By Capt. Steve Soule | www.theshallowist.com
Winter weather has arrived on the upper Texas coast and so comes the arrival of some very different fishing. Colder air, colder water, reduced number of prey species and a different range of comfort zones dictate the location and feeding patterns of redfish and trout during the cooler months.
Finding patterns that hold through winter will increase your fishing percentages, and of the long list of factors involved, I’ve consistently found a few that truly make a difference.
Winter Food Sources
First and foremost, in finding predatory fish in cold water is understanding the primary food sources that they feed upon. Most of the shrimp have either left the bays or will spend the majority of the winter buried in the mud. Crabs similarly disappear from the shallows, moving to deeper waters and also burying themselves in the mud. Many of the small species of bait fish will remain, though they won’t stay in water as shallow as they do in warmer months.
There are numerous species of marine worms and other small creatures that remain in the bay, though we rarely see them other than when found inside the bellies of the fish we catch. So, the primary food sources for predatory fish are the remaining small baitfish, such as mullet, mud minnows and others that hang around the shallows.
Finding fish during winter is isn’t always easy, but understanding the food sources makes a huge difference. Mullet or other bait fish species that frequently swim at or near the surface and jump, are easy targets and help anglers in locating fish. This isn’t uncommon during warming trends. When water temperatures are colder or trending down, baitfish tend to stay closer to the bay bottom and move towards deeper, warmer water, making them much more difficult to locate. Much like every other season, native guides and even seasonal natives can shed some light on the location of the food sources and of course, the predators are usually close by. What I mean by native guides is birds.
Winter Bird Signs
The birds that are good indicators are much different during winter than summer or fall. The gulls and terns that were such great indicators of migrating shrimp over the past few months are typically not the birds to follow or watch for during the cooler months. My focus changes to some larger birds and some that only arrive after significant cooling. Both species of pelicans, brown and white, are voracious fish eaters and will often gang up when they locate large schools of mullet or other baitfish. And if you find large concentrations of bait in winter, odds are good that you will find predators as well. My favorite migratory bird to watch during winter is the Loon. This bird at a distance may look like the common cormorant, but when you get a little closer, its not hard to tell that they are much larger and have a large white patch on their chest. They also make a very distinct crying sound. They are incredibly adept diving birds that can swim fast and stay under water for several minutes. Finding more than one in an area diving is a great indication of schools of baitfish and predators.

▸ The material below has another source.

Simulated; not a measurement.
{"material": "amorphous As₂₉S₇₁", "family": "selector and phase-change alloys", "design": {"base": "S", "second": "As", "second_percent": 29, "third": null, "third_percent": 0, "fourth": null, "fourth_percent": 0}, "nominal_atomic_percent": {"As": 29.0, "S": 71.0}, "method": "One cell of this glass, which learned potentials quenched from the melt and DFT then relaxed. One cell's values scatter about the glass's. The melts were cooled under a load, which was chosen to bring six trial glasses near their measured densities. So fast a quench leaves more disorder than a real glass has, and the composition may really crystallise or unmix. VASP then calculated the cells in r²SCAN+rVV10 at one k-point, without spin. A cell counts as relaxed if no force is over 0.15 eV/Å. A learned potential proposes how the ions follow a strain or a field, and directions in which it slides are pinned. That can leave one cell's modulus a fifth too high. The moduli are Voigt's averages, an upper bound. Neighbours are counted within 0.4 Å of the sum of their covalent radii but not across four-membered rings, and their means are over the atoms. The mean bond length averages each kind of bond's median. The formation energy is from the elements' crystals and molecules, whose runs had their own cutoff and k-meshes, with no correction. The electrons' responses are plain r²SCAN's. The spectrum is of independent electrons on a finer mesh, with the empty bands raised by HSE06's shift. Tauc's line is fitted where α is 100,000 to 400,000 per cm. The index is at 1550 nm, from that spectrum alone. The index leaves out the defects' absorption, below the Tauc gap or under 0.25 eV in r²SCAN. A nearly gapless cell's index can be a fifth from the others'.", "check_against_measurements": {"summary": "Against measurements on chalcogenide films and glasses, this method's mean error, and its root-mean-square error in a change, were: density 3% low and 4% (32 cases, and 1 with no value); Young's modulus 14% low and 20% (32 cases); index 7% high and 11% (18 cases); dielectric constant κ 4% high and 24% (8 cases, and 2 with no value); Tauc gap 22% low and 29% (27 cases). Over amorphous materials of all sorts, they were 1% high and 2% for 50 bond lengths, and 1% high and 13% for 53 coordination numbers. Between like materials the Tauc gap did no better than predicting no change. There were too few cases to judge dielectric constant κ. No formation energy or thermal conductivity was compared.", "properties": {"density": {"bar": "met", "least_change_taken_as_resolved": "10%"}, "Young's modulus": {"bar": "missed, with an error in a change of 20%, against a bar of 13% and 44% for predicting no change", "least_change_taken_as_resolved": "22%"}, "refractive index": {"bar": "missed, with an error in a change of 11%, against a bar of 3.5% and 22% for predicting no change", "least_change_taken_as_resolved": "13%"}, "mean bond length": {"bar": "missed, with an error in a change of 2.7% among films, against a bar of 2% and 22% for predicting no change", "least_change_taken_as_resolved": "4%"}, "mean coordination number": {"bar": "missed, with an error in a change of 13% (15% among films), against a bar of 10% and 69% for predicting no change", "least_change_taken_as_resolved": "17%"}}, "failed": {"Tauc gap, between like materials": "an error in a change of 29%, against a bar of 9% and 24% for predicting no change"}}, "atoms_in_the_cell": {"As": 28, "S": 69}, "density_g_per_cm3": 2.804, "mean_coordination": 2.268, "mean_bond_length_angstrom": 2.229, "formation_energy_ev_per_atom": -0.024, "refractive_index": 2.338, "tauc_gap_ev": 2.309, "electronic_dielectric_constant": 6.14, "hse06_gap_between_levels_at_gamma_ev": 1.132, "failures": ["It gave no ions' response. The learned potential, which proposes the ions' moves, kept sliding into other minima.", "It gave no elastic constants. The learned potential, which proposes the ions' moves, kept sliding into other minima."], "structure_from_the_learned_potential": {"cubic_cell_side_angstrom": 13.573, "positions_angstrom": {"As": [[12.268, 10.91, 3.882], [12.708, 9.599, 0.72], [7.95, 6.402, 1.6], [10.141, 12.559, 2.277], [5.773, 9.904, 11.545], [4.096, 5.279, 6.9], [2.946, 3.682, 0.926], [9.606, 0.848, 12.172], [5.122, 12.81, 3.513], [4.686, 2.009, 10.49], [10.828, 5.513, 6.86], [13.156, 2.003, 4.006], [1.571, 9.288, 12.355], [8.922, 3.274, 1.953], [7.599, 8.034, 7.815], [5.145, 6.426, 3.55], [1.826, 5.45, 9.679], [8.957, 0.193, 6.861], [2.02, 0.171, 9.954], [8.087, 2.375, 9.456], [0.717, 1.395, 12.923], [10.989, 3.778, 13.273], [11.89, 12.169, 7.568], [10.601, 9.328, 8.121], [2.69, 9.698, 2.444], [0.019, 4.953, 5.569], [8.933, 7.904, 10.983], [2.951, 10.186, 5.585]], "S": [[12.035, 6.622, 5.32], [10.956, 2.324, 1.469], [6.792, 11.383, 3.032], [5.978, 11.043, 8.131], [0.634, 12.595, 6.676], [2.749, 2.168, 2.696], [4.057, 11.068, 1.081], [5.962, 10.468, 1.317], [12.195, 10.084, 6.663], [11.497, 5.422, 10.173], [0.98, 10.937, 0.249], [5.717, 1.033, 2.125], [13.568, 12.798, 10.349], [6.458, 13.489, 12.756], [1.273, 2.078, 10.791], [0.441, 10.93, 9.567], [2.748, 7.473, 9.07], [0.633, 1.004, 7.182], [9.045, 8.312, 0.952], [12.122, 6.453, 8.515], [3.281, 5.076, 11.442], [7.071, 6.869, 11.743], [10.149, 7.658, 12.95], [9.687, 11.283, 8.454], [8.028, 0.35, 4.791], [13.398, 9.507, 10.884], [0.848, 3.535, 0.116], [7.069, 7.579, 3.319], [4.166, 6.751, 1.505], [9.601, 5.296, 2.738], [2.713, 4.03, 8.181], [8.718, 3.866, 13.321], [6.039, 1.601, 8.759], [6.061, 0.026, 5.384], [12.954, 8.958, 2.844], [10.995, 13.564, 5.947], [11.278, 2.281, 11.598], [13.431, 4.156, 3.439], [1.884, 8.149, 5.898], [7.882, 10.211, 11.205], [5.91, 9.371, 6.967], [4.373, 3.337, 5.644], [3.172, 12.943, 11.796], [12.404, 12.407, 2.12], [8.96, 0.356, 10.076], [7.116, 6.211, 6.581], [5.594, 7.779, 10.678], [6.071, 5.201, 8.038], [9.304, 8.481, 6.423], [2.859, 0.659, 13.368], [1.846, 11.249, 3.895], [1.053, 1.089, 2.45], [0.349, 7.784, 13.499], [7.263, 0.396, 0.999], [8.951, 2.461, 7.38], [10.849, 12.518, 12.522], [1.295, 2.037, 5.558], [12.072, 3.622, 6.586], [9.484, 5.53, 10.268], [5.009, 4.311, 10.736], [4.679, 10.852, 9.686], [10.017, 10.733, 3.581], [9.619, 11.551, 0.249], [6.107, 1.929, 12.247], [1.308, 8.289, 7.846], [5.793, 4.31, 2.897], [2.476, 5.667, 1.997], [6.191, 3.565, 4.775], [4.309, 9.3, 4.027]]}}, "structure_relaxed_by_dft": {"cubic_cell_side_angstrom": 13.667, "positions_angstrom": {"As": [[12.303, 11.029, 3.817], [12.765, 9.733, 0.717], [8.092, 6.497, 1.631], [10.161, 12.703, 2.263], [5.496, 9.999, 11.618], [4.278, 5.207, 6.94], [2.95, 3.776, 0.998], [9.712, 0.773, 12.209], [5.191, 12.882, 3.557], [4.808, 1.927, 10.523], [10.749, 5.655, 6.75], [13.227, 2.1, 4.024], [1.586, 9.429, 12.499], [9.046, 3.299, 1.949], [7.709, 8.129, 7.81], [5.197, 6.418, 3.506], [1.995, 5.395, 9.715], [9.088, 0.089, 6.789], [2.038, 0.248, 10.051], [8.207, 2.118, 9.524], [0.747, 1.454, 13.039], [11.035, 3.788, 13.261], [12.124, 12.301, 7.402], [10.984, 9.136, 7.976], [2.716, 9.754, 2.467], [13.664, 5.056, 5.623], [8.567, 8.234, 11.234], [2.938, 10.094, 5.633]], "S": [[12.114, 6.79, 5.397], [11.075, 2.368, 1.396], [6.841, 11.454, 3.06], [6.19, 11.12, 8.271], [0.576, 12.831, 6.717], [2.756, 2.286, 2.814], [4.07, 11.2, 1.192], [5.953, 10.512, 1.377], [12.368, 10.203, 6.48], [11.136, 5.782, 10.311], [0.985, 11.047, 0.343], [5.747, 0.985, 2.132], [13.661, 12.931, 10.273], [6.489, 13.501, 12.848], [1.278, 2.145, 10.876], [0.529, 11.043, 9.59], [2.813, 7.445, 9.06], [0.49, 1.154, 7.285], [9.141, 8.454, 1.08], [11.911, 6.629, 8.664], [3.48, 5.005, 11.484], [6.814, 7.111, 12.16], [10.043, 7.983, 12.984], [10.243, 10.425, 9.43], [8.11, 0.412, 4.78], [13.552, 9.703, 10.976], [0.852, 3.578, 0.186], [7.119, 7.594, 3.356], [4.213, 6.81, 1.464], [9.762, 5.362, 2.689], [2.898, 3.959, 8.24], [8.755, 3.862, 13.419], [6.148, 1.437, 8.784], [6.174, 0.015, 5.417], [12.992, 9.059, 2.849], [11.121, 13.586, 5.797], [11.327, 2.29, 11.596], [13.412, 4.285, 3.498], [1.865, 8.048, 5.913], [7.698, 10.36, 11.548], [6.071, 9.513, 7.002], [4.559, 3.255, 5.709], [3.013, 13.001, 11.977], [12.428, 12.566, 2.082], [9.127, 0.118, 10.115], [7.198, 6.298, 6.565], [5.51, 7.869, 10.79], [6.288, 5.184, 8.036], [9.401, 8.642, 6.389], [2.889, 0.752, 13.431], [1.834, 11.231, 3.983], [1.088, 1.177, 2.548], [0.266, 7.919, 13.539], [7.28, 0.333, 0.997], [9.134, 2.274, 7.467], [10.985, 12.589, 12.644], [1.196, 2.199, 5.687], [12.063, 3.822, 6.701], [9.238, 5.356, 10.133], [5.176, 4.232, 10.736], [4.723, 10.995, 9.666], [10.048, 10.877, 3.591], [9.679, 11.671, 0.238], [6.272, 1.834, 12.234], [1.29, 8.171, 7.867], [5.874, 4.312, 2.867], [2.487, 5.809, 1.959], [6.316, 3.591, 4.757], [4.334, 9.306, 4.061]]}}, "run_times": ["melt and quench on a learned NEP in LAMMPS, and an anneal on PET-MAD-S 1.6, 6 runs (97 to 103 atoms): 1,153 to 1,318 s each on 4 vCPUs (AMD EPYC).", "r²SCAN+rVV10 relaxation in VASP, 6 runs (97 to 103 atoms): 674 to 6,137 s each on 16 vCPUs (AMD EPYC, Intel Xeon).", "r²SCAN response to a field in VASP, 3 runs (97 to 103 atoms): 1,452 to 2,047 s each on 16 vCPUs (AMD EPYC).", "r²SCAN+rVV10 force constants in VASP, 2 runs (97 to 103 atoms): 491 to 764 s each on 16 vCPUs (AMD EPYC).", "r²SCAN+rVV10 elastic constants in VASP, 5 runs (97 to 103 atoms): 737 to 6,414 s each on 16 vCPUs (AMD EPYC, Intel Xeon).", "HSE06 levels in VASP, 4 runs (97 to 103 atoms): 135 to 244 s each on 16 vCPUs (AMD EPYC).", "r²SCAN optical spectrum in VASP, 4 runs (97 to 103 atoms): 376 to 727 s each on 16 vCPUs (AMD EPYC, Intel Xeon).", "r²SCAN response to a field in VASP, with no result: 79 s on 16 vCPUs (AMD EPYC).", "r²SCAN+rVV10 force constants in VASP, with no result: 205 s on 16 vCPUs (AMD EPYC).", "r²SCAN+rVV10 elastic constants in VASP, with no result: 618 s on 16 vCPUs (AMD EPYC)."]}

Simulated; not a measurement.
{"formula": "TlTaSi3O9", "space_group": "P-6c2", "property": "band gap", "method": {"name": "HSE06, without phonons or spin–orbit coupling, but for the values that name the coupling", "program": "dft"}, "notes": ["The change that spin–orbit coupling makes to the gap is from HSE06 made self-consistent with it."], "structure": {"cell": {"a": 6.847, "c": 9.831}, "sites": [["Tl", "2a", 0, 0, 0], ["Ta", "2c", "1/3", "2/3", 0], ["Si", "6k", 0.4564, 0.0533, 0.25], ["O", "6k", 0.4202, 0.2718, 0.25], ["O", "12l", 0.0943, 0.4347, 0.1154]], "relaxed_in": "r²SCAN", "starting_structure": "a guess, made by putting other elements into another crystal's structure, and relaxing or resizing it with learned potentials"}, "values": {"band_gap_eV": 5.69, "gap_type": "indirect, but nearly direct", "valence_top_at": "K", "conduction_bottom_at": "M", "least_direct_gap_eV": 5.72, "least_direct_gap_at": "M", "band_gap_with_spin_orbit_eV": 5.54, "least_direct_gap_with_spin_orbit_eV": 5.56}, "ground_state": {"method": "r²SCAN", "program": "dft", "energy_above_hull_meV_per_atom": 0, "band_gap_eV": 4.76, "band_gap_with_spin_orbit_eV": 4.6, "magnetic_order": "none"}, "notes_on_the_results": {"on_the_method": {"known_error": "In our tests on 35 oxides of early transition metals to which it gave over 4 eV, HSE06's gap was always wider than the measured one, mostly an edge of absorption, by 1.0 eV on average."}}, "run_times": {"this_property": ["HSE06 single point with band energies, 2 runs (28 atoms, 18 k-points): 22 s (bands at 3 k-points) and 52 s (bands at 2 k-points) on 16 vCPUs.", "HSE06+SOC single point with band energies (28 atoms, 18 k-points, bands at 2 k-points): 2.3 min on 32 vCPUs (Intel Xeon).", "Together these used 92 vCPU-minutes."]}}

I’m always on alert for shore birds such as egrets, herons, and ibis, though you won’t typically see them along the banks feeding unless we have a good warming trend going.
Temperature and Tide Factors
Most fish and marine animals spend their lives following just a few things; food, comfort and safety from predators. Temperature plays a huge role in the location and movement of both bait and predatory fish during winter. Temperature effects the food species and their movements, which in turn effects the movements of their predators. Much like us, if it’s cold, they seek warmth, which is why they inhabit certain areas during cooler weather, yet their range can spread widely when water warms. A great basic rule to understand is that if water temperatures are falling, fish will tend to mover to deeper water and as water temperatures warm, they will return to shallows.
Adding to that, this is driven by air temperature which takes time to impact the water. If temperatures are relatively stable, or the changes in temperature are not dramatic, the fish won’t feel the need to move as much as they will during more notable changes in temperature. There is an added important note, and one that we can feel and use to our advantage. As the air temperatures increase above the water temperatures, shallow water will warm fastest. As soon as this process begins, baitfish will begin to move to shallow, muddy and darker bottom areas.
Another important pattern to remember is that tides will still move fish, and can also adjust the temperature of the water in specific areas. If the air is notably warmer than the water, outgoing tides will carry warmer water out to deeper areas. In colder conditions, the opposite is often the case; incoming tides can wash more stable water temperatures into the shallows.
During the passage of winter fronts, especially those that have north or northwest winds, tides will fall sharply. The extreme low tides of winter tend to concentrate fish into very specific areas. In the marshes, the fish will fall into deeper creeks and bayous. In open water, guts, channels and soft mud near the edges of shallows will be the places to look.
Once you’ve found the fish, keep in mind that they are primarily feeding on other small fish, so use lures that imitate mullet or other bait species. Note the temperatures and the direction they are trending, either up or down. Knowing this will help determine the speed of retrieves when fishing. Like any other time when fishing, it may take some experimenting to determine exactly where the fish are and what type of presentation will work best. The good news is that once you find fish in the winter, they are typically concentrated in good numbers. Also noteworthy, if you find bigger fish, you often won’t find the smaller fish mixed in, and vice versa.
Braving the elements in winter is often rewarded with spectacular catches. Dress appropriately, take your safety and that of any passengers seriously. Dress in layers that can be removed or added as temperatures change, and get out and catch a few fish.